Other changes made to the operations of BDCs include, the upward review of the mandatory cautionary deposit to N35 million which “shall be deposited in a non-interest yielding account in the CBN upon the grant of Approval-in-Principle.”
The CBN also stated that the “following fees shall apply to the licensing of BDCs: Application Fee—N100,000.00; Licensing Fee—N1 million; and Annual Renewal Fee—N250,000.00” and ownership of multiple BDCs has been banned and would be punishable if detected.
In addition, all existing BDCs and those currently operating with a Final Approval Letter are required to comply with the requirement on mandatory cautionary deposit by 15 July 2014 while all current applications are expected to comply with these new requirements.
Furthermore, the apex bank has directed that “compulsory membership of the Association of Bureau De Change Operators of Nigeria (ABCON) is no longer a requirement for the licensing of BDCs.”
A statement from the CBN signed by Isaac Okorafor, For, Director, Corporate Communications Department said these changes became necessary “in a bid to correct observed deficiencies in the operation of Bureaux de Change (BDCs) in Nigeria which have led to gross inefficiencies and sharp practices in the foreign exchange market.”
He also said the CBN took these steps “to check the growing incidence of rent-seeking, depletion of external reserves, financing of unauthorized transactions and dollarization, among others.”
The Central Bank of Nigeria (CBN) licenses and regulates Bureaux de Change (BDC) operations in Nigeria to achieve the following objectives: Provide access to foreign exchange to small-scale end-users; Serve as tools for the management of exchange rate; Assist in the fight against illegal financial activities; Facilitate economic activities; and Provide economic data for policy decisions.
However, the CBN said it had “observed with grave concern the deficiencies in the operational effectiveness of BDCs, which runs counter to the aforementioned objectives. In particular, the Bank has observed the following unintended outcomes.”

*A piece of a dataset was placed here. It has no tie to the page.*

"Ge2–O1", "group": "OH", "length_ang": 1.828, "bond_order": 0.74, "charge": -0.88, "hydrogen_bonds_accepted": 1, "angle_from_the_leaving_atom": 109}, {"atoms": "Ge2–H9", "group": "H", "length_ang": 1.541, "bond_order": 0.95, "charge": -0.1, "angle_from_the_leaving_atom": 113}, {"atoms": "Ge2–H10", "group": "H", "length_ang": 1.543, "bond_order": 0.94, "charge": -0.1, "angle_from_the_leaving_atom": 113}]}, {"point": "held point 1", "what": "No lower saddle was found for this part, in which Ge2–F4 forms. In its place this is the structure relaxed with Ge2–F4 held apart, from which DFT falls to the bonded side when it's let go.", "force_left_on_that_bond_eV_per_ang": 0.1, "free_energy_at_25_C_kJ_per_mol": {"ωB97M-V": 99.6, "PBE0-D3(BJ)": 101.6, "r²SCAN-D4": 101.1, "LC-ωPBE-D3(BJ)": 101.7, "ωB97M-V in C-PCM": 91.4}, "energy_without_thermal_terms_by_ωB97M-V_kJ_per_mol": 31.3, "centre": "Ge2", "centre's_charge": 0.68, "centre's_neighbours": [{"atoms": "Ge2–Ge3", "group": "GeH₃, which leaves", "length_ang": 2.436, "bond_order": 0.96, "charge": 0.25}, {"atoms": "Ge2–O1", "group": "OH", "length_ang": 1.843, "bond_order": 0.71, "charge": -0.87, "hydrogen_bonds_accepted": 1, "angle_from_the_leaving_atom": 108}, {"atoms": "Ge2–F4", "group": "F", "length_ang": 3.367, "bond_order": 0.04, "charge": -0.96, "hydrogen_bonds_accepted": 0, "angle_from_the_leaving_atom": 71}, {"atoms": "Ge2–H9", "group": "H", "length_ang": 1.543, "bond_order": 0.94, "charge": -0.1, "angle_from_the_leaving_atom": 114}, {"atoms": "Ge2–H10", "group": "H", "length_ang": 1.538, "bond_order": 0.95, "charge": -0.09, "angle_from_the_leaving_atom": 115}]}, {"point": "intermediate 1", "what": "an adduct", "molecules": "Ge₂H₆OF⁻ + 3 H₂O", "free_energy_at_25_C_kJ_per_mol": {"ωB97M-V": 48.0, "PBE0-D3(BJ)": 52.7, "r²SCAN-D4": 45.1, "LC-ωPBE-D3(BJ)": 55.2, "ωB97M-V in C-PCM": 38.3}, "energy_without_thermal_terms_by_ωB97M-V_kJ_per_mol": -21.9, "centre": "Ge2", "centre's_charge": 0.71, "centre's_neighbours": [{"atoms": "Ge2–Ge3", "group": "GeH₃, which leaves", "length_ang": 2.435, "bond_order": 0.96, "charge": 0.23}, {"atoms": "Ge2–O1", "group": "OH", "length_ang": 1.968, "bond_order": 0.52, "charge": -0.91, "hydrogen_bonds_accepted": 1, "angle_from_the_leaving_atom": 97}, {"atoms": "Ge2–F4", "group": "F", "length_ang": 2.134, "bond_order": 0.27, "charge": -0.72, "hydrogen_bonds_accepted": 1, "angle_from_the_leaving_atom": 85}, {"atoms": "Ge2–H9", "group": "H", "length_ang": 1.541, "bond_order": 0.93, "charge": -0.12, "angle_from_the_leaving_atom": 118}, {"atoms": "Ge2–H10", "group": "H", "length_ang": 1.535, "bond_order": 0.93, "charge": -0.12, "angle_from_the_leaving_atom": 123}]}, {"point": "saddle 1", "what": "Between the two ends of its descents, Ge2–Ge3 breaks.", "unstable_mode_per_cm": "58i", "that_mode_mostly_changes": ["Ge2–Ge3"], "free_energy_at_25_C_kJ_per_mol": {"ωB97M-V": 112.5, "PBE0-D3(BJ)": 116.7, "r²SCAN-D4": 109.5, "LC-ωPBE-D3(BJ)": 136.3, "ωB97M-V in C-PCM": 102.2}, "energy_without_thermal_terms_by_ωB97M-V_kJ_per_mol": 47.6, "centre": "Ge2", "centre's_charge": 1.24, "centre's_neighbours": [{"atoms": "Ge2–Ge3", "group": "GeH₃, which leaves", "length_ang": 3.861, "bond_order": 0.03, "charge": -0.41}, {"atoms": "Ge2–O1", "group": "OH", "length_ang": 1.79, "bond_order": 0.78, "charge": -0.86, "hydrogen_bonds_accepted": 1, "angle_from_the_leaving_atom": 81}, {"atoms": "Ge2–F4", "group": "F", "length_ang": 1.8, "bond_order": 0.59, "charge": -0.61, "hydrogen_bonds_accepted": 0, "angle_from_the_leaving_atom": 178}, {"atoms": "Ge2–H9", "group": "H", "length_ang": 1.526, "bond_order": 0.91, "charge": -0.1, "angle_from_the_leaving_atom": 73}, {"atoms": "Ge2–H10", "group": "H", "length_ang": 1.526, "bond_order": 0.91, "charge": -0.1, "angle_from_the_leaving_atom": 75}]}, {"point": "intermediate 2", "what": "an intermediate with the bond broken and a new group on the centre", "molecules": "GeH₃OF + GeH₃⁻ + 3 H₂O", "free_energy_at_25_C_kJ_per_mol": {"ωB97M-V": 107.3, "PBE0-D3(BJ)": 110.5, "r²SCAN-D4": 104.4, "LC-ωPBE-D3(BJ)": 130.7, "ωB97M-V in C-PCM": 100.0}, "energy_without_thermal_terms_by_ωB97M-V_kJ_per_mol": 48.5, "centre": "Ge2", "centre's_charge": 1.23, "centre's_neighbours": [{"atoms": "Ge2–Ge3", "group": "GeH₃, which leaves", "length_ang": 4.235, "bond_order": 0, "charge": -0.37}, {"atoms": "Ge2–O1", "group": "OH", "length_ang": 1.782, "bond_order": 0.82, "charge": -0.85, "hydrogen_bonds_accepted": 1, "angle_from_the_leaving_atom": 48}, {"atoms": "Ge2–F4", "group": "F", "length_ang": 1.813, "bond_order": 0.56, "charge": -0.58, "hydrogen_bonds_accepted": 1, "angle_from_the_leaving_atom": 90}, {"atoms": "Ge2–H9", "group": "H", "length_ang": 1.523, "bond_order": 0.93, "charge": -0.08, "angle_from_the_leaving_atom": 155}, {"atoms": "Ge2–H10", "group": "H", "length_ang": 1.526, "bond_order": 0.91, "charge": -0.09, "angle_from_the_leaving_atom": 72}]}, {"point": "held point 2", "what": "No lower saddle was found for this part, in which Ge2–O7 forms. In its place this is the structure relaxed with Ge2–O7 held apart, from which DFT falls to the bonded side when it's let go.", "force_left_on_that_bond_eV_per_ang": 0.03, "free_energy_at_25_C_kJ_per_mol": {"ωB97M-V": 109.3, "PBE0-D3(BJ)": 113.8, "r²SCAN-D4": 106.8, "LC-ωPBE-D3(BJ)": 131.6, "ωB97M-V in C-PCM": 101.0}, "energy_without_thermal_terms_by_ωB97M-V_kJ_per_mol": 49.1, "note": "By ωB97M-V, with the thermal terms, it lies under a neighbouring minimum, and so is no barrier from that side.", "centre": "Ge2", "centre's_charge": 1.23, "centre's_neighbours": [{"atoms": "Ge2–Ge3", "group": "GeH₃, which leaves", "length_ang": 4.233, "bond_order": 0, "charge": -0.39}, {"atoms": "Ge2–O1", "group": "OH", "length_ang": 1.789, "bond_order": 0.79, "charge": -0.85, "hydrogen_bonds_accepted": 1, "angle_from_the_leaving_atom": 48}, {"atoms": "Ge2–F4", "group": "F", "length_ang": 1.801, "bond_order": 0.58, "charge": -0.61, "hydrogen_bonds_accepted": 0, "angle_from_the_leaving_atom": 116},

The apex bank specifically lamented what it called an “avalanche of rent-seeking operators only interested in widening margins and profits from the foreign exchange market, regardless of prevailing official and interbank rates; Weak and ineffective operational structure, resulting in the subsector completely abandoning the objectives for its establishment; Depletion of the country’s foreign reserves, in view of the unusually large number of BDCs; Potential financing of unauthorized transactions with foreign exchange procured from the CBN Window; Gradual dollarization of the Nigerian economy with attendant adverse consequences on the conduct of monetary policy and subtle subversion of cashless policy initiative; and Inadequate level of minimum paid-up capital. 

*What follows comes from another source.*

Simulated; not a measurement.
{"material": "P6₃/mmc V₂AlC(10-10) on P-4m2 CdZnTe₂(100) [zincblende (110)]", "family": "metals on semiconductors and insulators", "design": {"substrate": "CdZnTe2", "film": "V2AlC", "fit": 1}, "method": "One abrupt interface between two stoichiometric slabs in vacuum, at 0 K, with the film strained to the substrate. Indices are on the axes of each space group's standard setting. Each crystal was relaxed beforehand in r²SCAN+rVV10 in VASP. The learned potential PET-MAD ranked its faces and endings, and with D3 chose the arrangement, and but for magnetic metals and some other magnets set the film's thinning and inner displacements and each slab's far face, which DFT holds as they are. r²SCAN+rVV10 in our DFT code (PAW, 480 eV, dipole correction) relaxed up to 6 Å on each side of the interface, and the same atoms of each slab alone, for up to three pairs of endings. The values are those of the pair with the highest work of separation less the cost of its two cuts, which is the potential's less what the bare slabs gain in DFT. Band edges are those of the unstrained bulk crystals in HSE06, plus any spin–orbit shift from r²SCAN in VASP, lined up by the atoms' potentials in each slab's middle, and followed to the interface along any field there.", "check_against_measurements": {"summary": "The barriers were compared with published measurements on 249 pairs, whatever face was measured and with a pair's two barriers related by its measured gap, and were 0.45 eV off for electrons and 0.53 for holes (root mean square), with the largest misses on wide gaps. Their differences between two substrates under one metal beat predicting none, though for electrons only narrowly without the gaps of over 5 eV, but those between two metals on one substrate didn't: they were 0.44 eV off against 0.38, though 70% of those measured at 0.2 eV or more had the right sign. The works were compared with those of 62 pairs, mostly from liquid drops on ceramics or glass and then raised by 28% (the median by which the solid metals' calculated surface energies exceed their liquids' measured surface tensions), and were 0.76 J/m² too high on average, most of all on nitrides, SiC and 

"percent_on_the_guest": 15}}, "0": {"nearest_atoms_Å": {"N": [1.92, 1.93, 1.93, 2.73]}, "guest_off_its_site_Å": 0.1, "largest_move_of_a_host_atom_Å": 0.78, "the_cell's_moment_μB": 0, "highest_filled_orbital": {"eV": 1.43, "percent_on_the_guest": 22}, "lowest_empty_orbital": {"eV": 5.18, "percent_on_the_guest": 14}}, "-1": {"nearest_atoms_Å": {"N": [1.97, 1.97, 2.52, 2.61]}, "guest_off_its_site_Å": 0.41, "largest_move_of_a_host_atom_Å": 0.7, "the_cell's_moment_μB": 1, "moment_on_the_guest_μB": 0.42, "highest_filled_orbital": {"eV": 2.67, "percent_on_the_guest": 40}, "lowest_empty_orbital": {"eV": 4.43, "percent_on_the_guest": 39}}, "-2": {"nearest_atoms_Å": {"N": [1.99, 2.05, 2.5], "Al": [2.63]}, "guest_off_its_site_Å": 0.55, "largest_move_of_a_host_atom_Å": 0.75, "the_cell's_moment_μB": 0, "highest_filled_orbital": {"eV": 2.68, "percent_on_the_guest": 44}, "lowest_empty_orbital": {"eV": 5.33, "percent_on_the_guest": 13}}}}, "DD-RSH-CAM": {"moments_and_shares": "Hirshfeld's and Voronoi's, in our DFT code", "nearest_atoms_of_the_replaced_atom_Å": {"N": [1.89, 1.92, 1.92, 1.92]}, "by_charge": {"+2": {"nearest_atoms_Å": {"N": [1.8, 1.83, 1.83, 1.83]}, "guest_off_its_site_Å": 0.0, "largest_move_of_a_host_atom_Å": 0.1, "the_cell's_moment_μB": 0, "highest_filled_orbital": {"eV": -0.24, "percent_on_the_guest": 0}, "lowest_empty_orbital": {"eV": 5.71, "percent_on_the_guest": 11}}, "0": {"nearest_atoms_Å": {"N": [1.92, 1.93, 1.93, 2.76]}, "guest_off_its_site_Å": 0.11, "largest_move_of_a_host_atom_Å": 0.8, "the_cell's_moment_μB": 0, "highest_filled_orbital": {"eV": 1.48, "percent_on_the_guest": 25}, "lowest_empty_orbital": {"eV": 6.0, "percent_on_the_guest": 11}}, "-1": {"nearest_atoms_Å": {"N": [1.94, 1.94, 2.54, 2.68]}, "guest_off_its_site_Å": 0.42, "largest_move_of_a_host_atom_Å": 0.73, "the_cell's_moment_μB": 1, "moment_on_the_guest_μB": 0.42, "highest_filled_orbital": {"eV": 2.72, "percent_on_the_guest": 42}, "lowest_empty_orbital": {"eV": 5.29, "percent_on_the_guest": 38}}, "-2": {"nearest_atoms_Å": {"N": [1.98, 2.04, 2.53], "Al": [2.63]}, "guest_off_its_site_Å": 0.55, "largest_move_of_a_host_atom_Å": 0.76, "the_cell's_moment_μB": 0, "highest_filled_orbital": {"eV": 2.82, "percent_on_the_guest": 45}, "lowest_empty_orbital": {"eV": 6.14, "percent_on_the_guest": 10}}}}}, "structure": {"host": {"relaxed_in": "r²SCAN", "relaxed_by": "our DFT code", "cell": {"a": 10.17, "b": 6.315, "c": 7.464, "beta": 132.77}, "sites": [["In", "2a", 0, 0, 0], ["Al", "2a", 0.0872, 0, 0.6678], ["Al", "2a", 0.5008, 0, 0.0076], ["Al", "2a", 0.5767, 0, 0.6676], ["Al", "4b", 0.2497, 0.2528, 0.5039], ["Al", "4b",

Prevailing ownership of several BDCs by the same promoters in order to buy foreign exchange multiple times from the CBN Window was frowned upon by the CBN because this is clearly related to the low level of capital requirements for licensing BDCs.

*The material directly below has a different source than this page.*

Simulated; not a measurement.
{"formula": "YSc3O6", "space_group": "Ia-3", "property": "point defect", "of": {"defect": "interstitial O"}, "method": {"name": "r²SCAN supercell at one k-point, searched from several starting structures in PBEsol, corrected for its size, and set against HSE06's band edges, with the energies of the states that are stable or nearly so from a larger supercell of 160 atoms", "program": "VASP 6.6.1, with our DFT code for the band edges and the permittivity, and pydefect 0.10.1 for the correction", "known_error": "This sort of defect wasn't checked systematically, but donors' levels deeper than 0.1 eV were 0.4 eV from measured ones on average, and anion vacancies' 0.6 eV; formation energies were 0.5 eV off for Schottky and Frenkel pairs, nearly all in halides, and a like calculation of neutral oxygen vacancies was 0.8 eV off; those tests had no larger supercell."}, "notes": ["The remaining notes are on the crystal's structure and ground state.", "The gap in r²SCAN is typically 20 to 30% too narrow, by our tests."], "caution": "Some of these results are doubtful; see the notes after them.", "values": {"host_band_gap_eV": 5.41, "stable_charges": [2, 1, 0, -2], "transition_levels": [{"charges": "+2/+1", "above_valence_band_eV": 0.37, "below_conduction_band_eV": 5.04}, {"charges": "+1/0", "above_valence_band_eV": 0.91, "below_conduction_band_eV": 4.5}, {"charges": "0/-2", "above_valence_band_eV": 1.82, "below_conduction_band_eV": 3.59}], "formation_energy_with_fermi_level_at_valence_band_top_eV": {"+2": 1.24, "+1": 1.61, "0": 2.52, "-1": 4.63, "-2": 6.15}, "formation_energy_with_fermi_level_in_mid_gap_eV": 0.74, "growth_for_these_energies": {"favours_the_defect": "most", "chemical_potentials_from_elements_at_0_K_eV": {"O": -1.1}, "in_equilibrium_with": ["the phases into which the crystal would decompose, in its place", "O₂ gas at 1000 K and 1 bar"]}, "opposite_growth": {"chemical_potentials_from_elements_at_0_K_eV": {"O": -6.43}, "in_equilibrium_with": ["the phases into which the crystal would decompose, in its place", "elemental Sc", "solid Sc₂O₃ from the Materials Project"], "adds_to_formation_energy_eV": 5.33}, "unpaired_electrons": {"+2": 0, "+1": 1, "0": 0, "-2": 0}}, "structure": {"cell": {"a": 10.032}, "sites": [["Y", "8a", 0, 0, 0], ["Sc", "24d", 0.2804, 0, 0.25], ["O", "48e", 0.1022, 0.1484, 0.6318]], "relaxed_in": "r²SCAN", "starting_structure": "an ordered model of a disordered alloy, made by putting other elements into a structure from the Materials Project or the Crystallography Open Database and relaxing it with the learned potential PET-OMat"}, "ground_state": {"method": "r²SCAN", "program": "our DFT code", "energy_above_hull_meV_per_atom": 33, "magnetic_order": "none"}, "notes_on_the_results": {"notes": ["Charges from +2 to −2 were calculated, in a supercell of 80 atoms whose images lie 10.0 Å apart. There, at one mean-value k-point, away from Γ, VASP relaxed 20 defect structures with PBEsol, and then, with r²SCAN, the best at each charge that the defect held. A relaxation stops, often at its first step in the second functional, once it is predicted to gain under 4 meV more in the first or 8 meV in the second, and that gain is counted. One that runs out of steps may have up to 50 meV left. The size correction (after Kumagai and Oba) uses a static permittivity of 17.1.", "Aligned by the mean electrostatic potential, HSE06's valence-band top lies 0.69 eV below r²SCAN's, and its conduction-band bottom 0.54 eV above r²SCAN's, whose gap is 4.19 eV with the supercell's settings. Unless it is said below, a deep level stays put while those edges move, so its depth changes by that edge's shift.", "With r²SCAN, VASP also relaxed the states that are stable or nearly so in a larger supercell, of 160 atoms whose images lie 14.2 Å apart, and corrected them likewise. That changed their energies by +0.09 eV at +2, +0.02 eV at +1, −0.03 eV at 0, −0.11 eV at −1 and −0.15 eV at −2. The results include those changes, while the structures, the relaxation that follows a capture and any other state's energy are the first cell's. Counting from the valence-band top, the first cell alone gave (+2/+1) at 0.43 eV; (+1/0) at 0.96 eV; (0/−2) at 1.88 eV. A still larger cell might move the formation energy by up to as much again, either way.", "The level (0/−2) takes more than one electron at once (negative U), and there the charge −1 lies 0.30 eV higher.", "At a charge of −2, it has 3 Sc at 2.04 Å, 1 Y at 2.20 Å and 3 O at 2.44 Å. At a charge of 0, it has 1 O at 1.49 Å. At a charge of +1, with one unpaired electron and 61% of the atoms' spin on two O, it has 1 O at 1.39 Å. At a charge of +2, it has 2 O at 1.48 Å.", "These energies put the crystal 33 meV per atom above its competing phases of other formulas, so it is taken as level with them, which narrows the chemical potentials' range or fixes them. From its element at 0 K, whatever else that would form, it costs 1.10 eV less.", "At a charge of 0 the defect can capture an electron from the conduction-band bottom, which frees 3.29 eV. Its luminescence isn't settled, since with the atoms held the charge of −1 didn't stay on the defect, so these numbers are only for information. The atoms then move, by 4.5 amu^½ Å in mass-weighted distance, and give 3.22 eV to phonons, so the emission peaks at 0.07 eV. Of that relaxation, 0.19 eV is the correction for the cell's size, mostly for the ions' polarisation beyond it. The motion and its forces are only those within the cell. By the forces that set off that motion, the phonons' mean energy is 15 meV, and so the Huang–Rhys factor is 218. That makes the band 0.51 eV wide at half its height in the cold, and 0.97 eV at 300 K. The two states' parabolas cross 0.00 eV up, which is the classical barrier to capture without light. Any error in HSE06's gap passes into these energies. This capture is at the level (0/−1), 2.12 eV above the valence-band top and 3.29 eV below the conduction-band bottom. That isn't among the levels above, since the state at a charge of −1 misses being stable by 0.30 eV where it comes nearest. In that state, with one unpaired electron and 79% of the atoms' spin on two O, it has 3 Sc at 2.10 to 2.31 Å, 4 O at 2.19 to 2.51 Å and 1 Y at 2.29 Å.", "O₂ is taken as no richer than at 1000 K and 1 bar, and all else is at 0 K. With the Fermi level less than 2.34 eV below the conduction-band bottom its energy is below zero, so it would form until it had pushed the Fermi level back.", "The level (+2/+1) lies inside r²SCAN's own valence band, and would leave the gap if it moved with that edge to HSE06's. By this method, the last hole at a charge of +2 is bound hardly more deeply, if at all, than one that traps itself in the perfect crystal, which gains 0.48 eV with its self-interaction avoided. So it may belong or pass to the host, and that charge may not be stable. Each charge's spin was chosen at a k-point that splits degenerate levels, and in PBEsol unless another came close there, so a higher one may be the true one. Only its likeliest places were calculated, so a lower one may have been missed. Only the nearest neighbours are listed, so longer bonds may be left out. HSE06 often makes so wide a gap too narrow, by a few tenths of an eV or, in the widest, by over 2 eV, so levels may lie further from one edge or both than is given, and one just inside the true gap may be missed. The edges' error also passes into the formation energies of charged states, and of those with a shallow or localised carrier."]}, "run_times": {"this_property": ["Our DFT code, r²SCAN single point (40 atoms, 3×3×3 k-mesh): 6 s on 16 vCPUs (AMD EPYC).", "Our DFT code, HSE06 single point with band energies (40 atoms, 3×3×3 k-mesh, bands at 4 k-points): 2.9 min on 16 vCPUs (AMD EPYC).", "Our DFT code, r²SCAN single point with band energies (40 atoms, 32 k-points, bands at 4 k-points): 40 s on 4 vCPUs (Intel Xeon Platinum 8259CL).", "Our DFT code, r²SCAN DFPT Γ-point phonons, permittivity and Born charges with their ground state (40 atoms, 3×3×3 k-mesh, further k-points of its own for the field's response): 1.7 min on 16 vCPUs (AMD EPYC).", "pydefect, finite-size charge corrections, 24 runs: 2 to 3 s each on 4 vCPUs, summing to 58 s.", "Its runs, timed or not, include those on the perfect crystal, and any on an element, but not those behind its hull of competing phases."]}}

Isaac Okorafor said the CBN’s expectation is to have BDCs that are properly structured, effectively regulated, and well-capitalised to meet the objectives for which operators are licensed. 
In particular, the CBN he said envisages the emergence of well-capitalised and structured entities that can effectively perform the roles of Bureau De Change in the economy; Partnership between BDCs and renowned companies engaged in inward and outward money transfers in Nigeria. It is in expectation of this collaboration that the CBN as at 18 June 2014, approved the “Guidelines for International Money Transfer Services in Nigeria”. 
Under the Guidelines, Western Union, Monegram and RIA Financial Services have been authorised to carry out inward and outward money transfer services in Nigeria.
The CBN also expects the creation of robust and sustainable business franchises that are not dependent on rent-seeking activities but are properly situated to compete in the foreign exchange market, and deliver superior values and returns.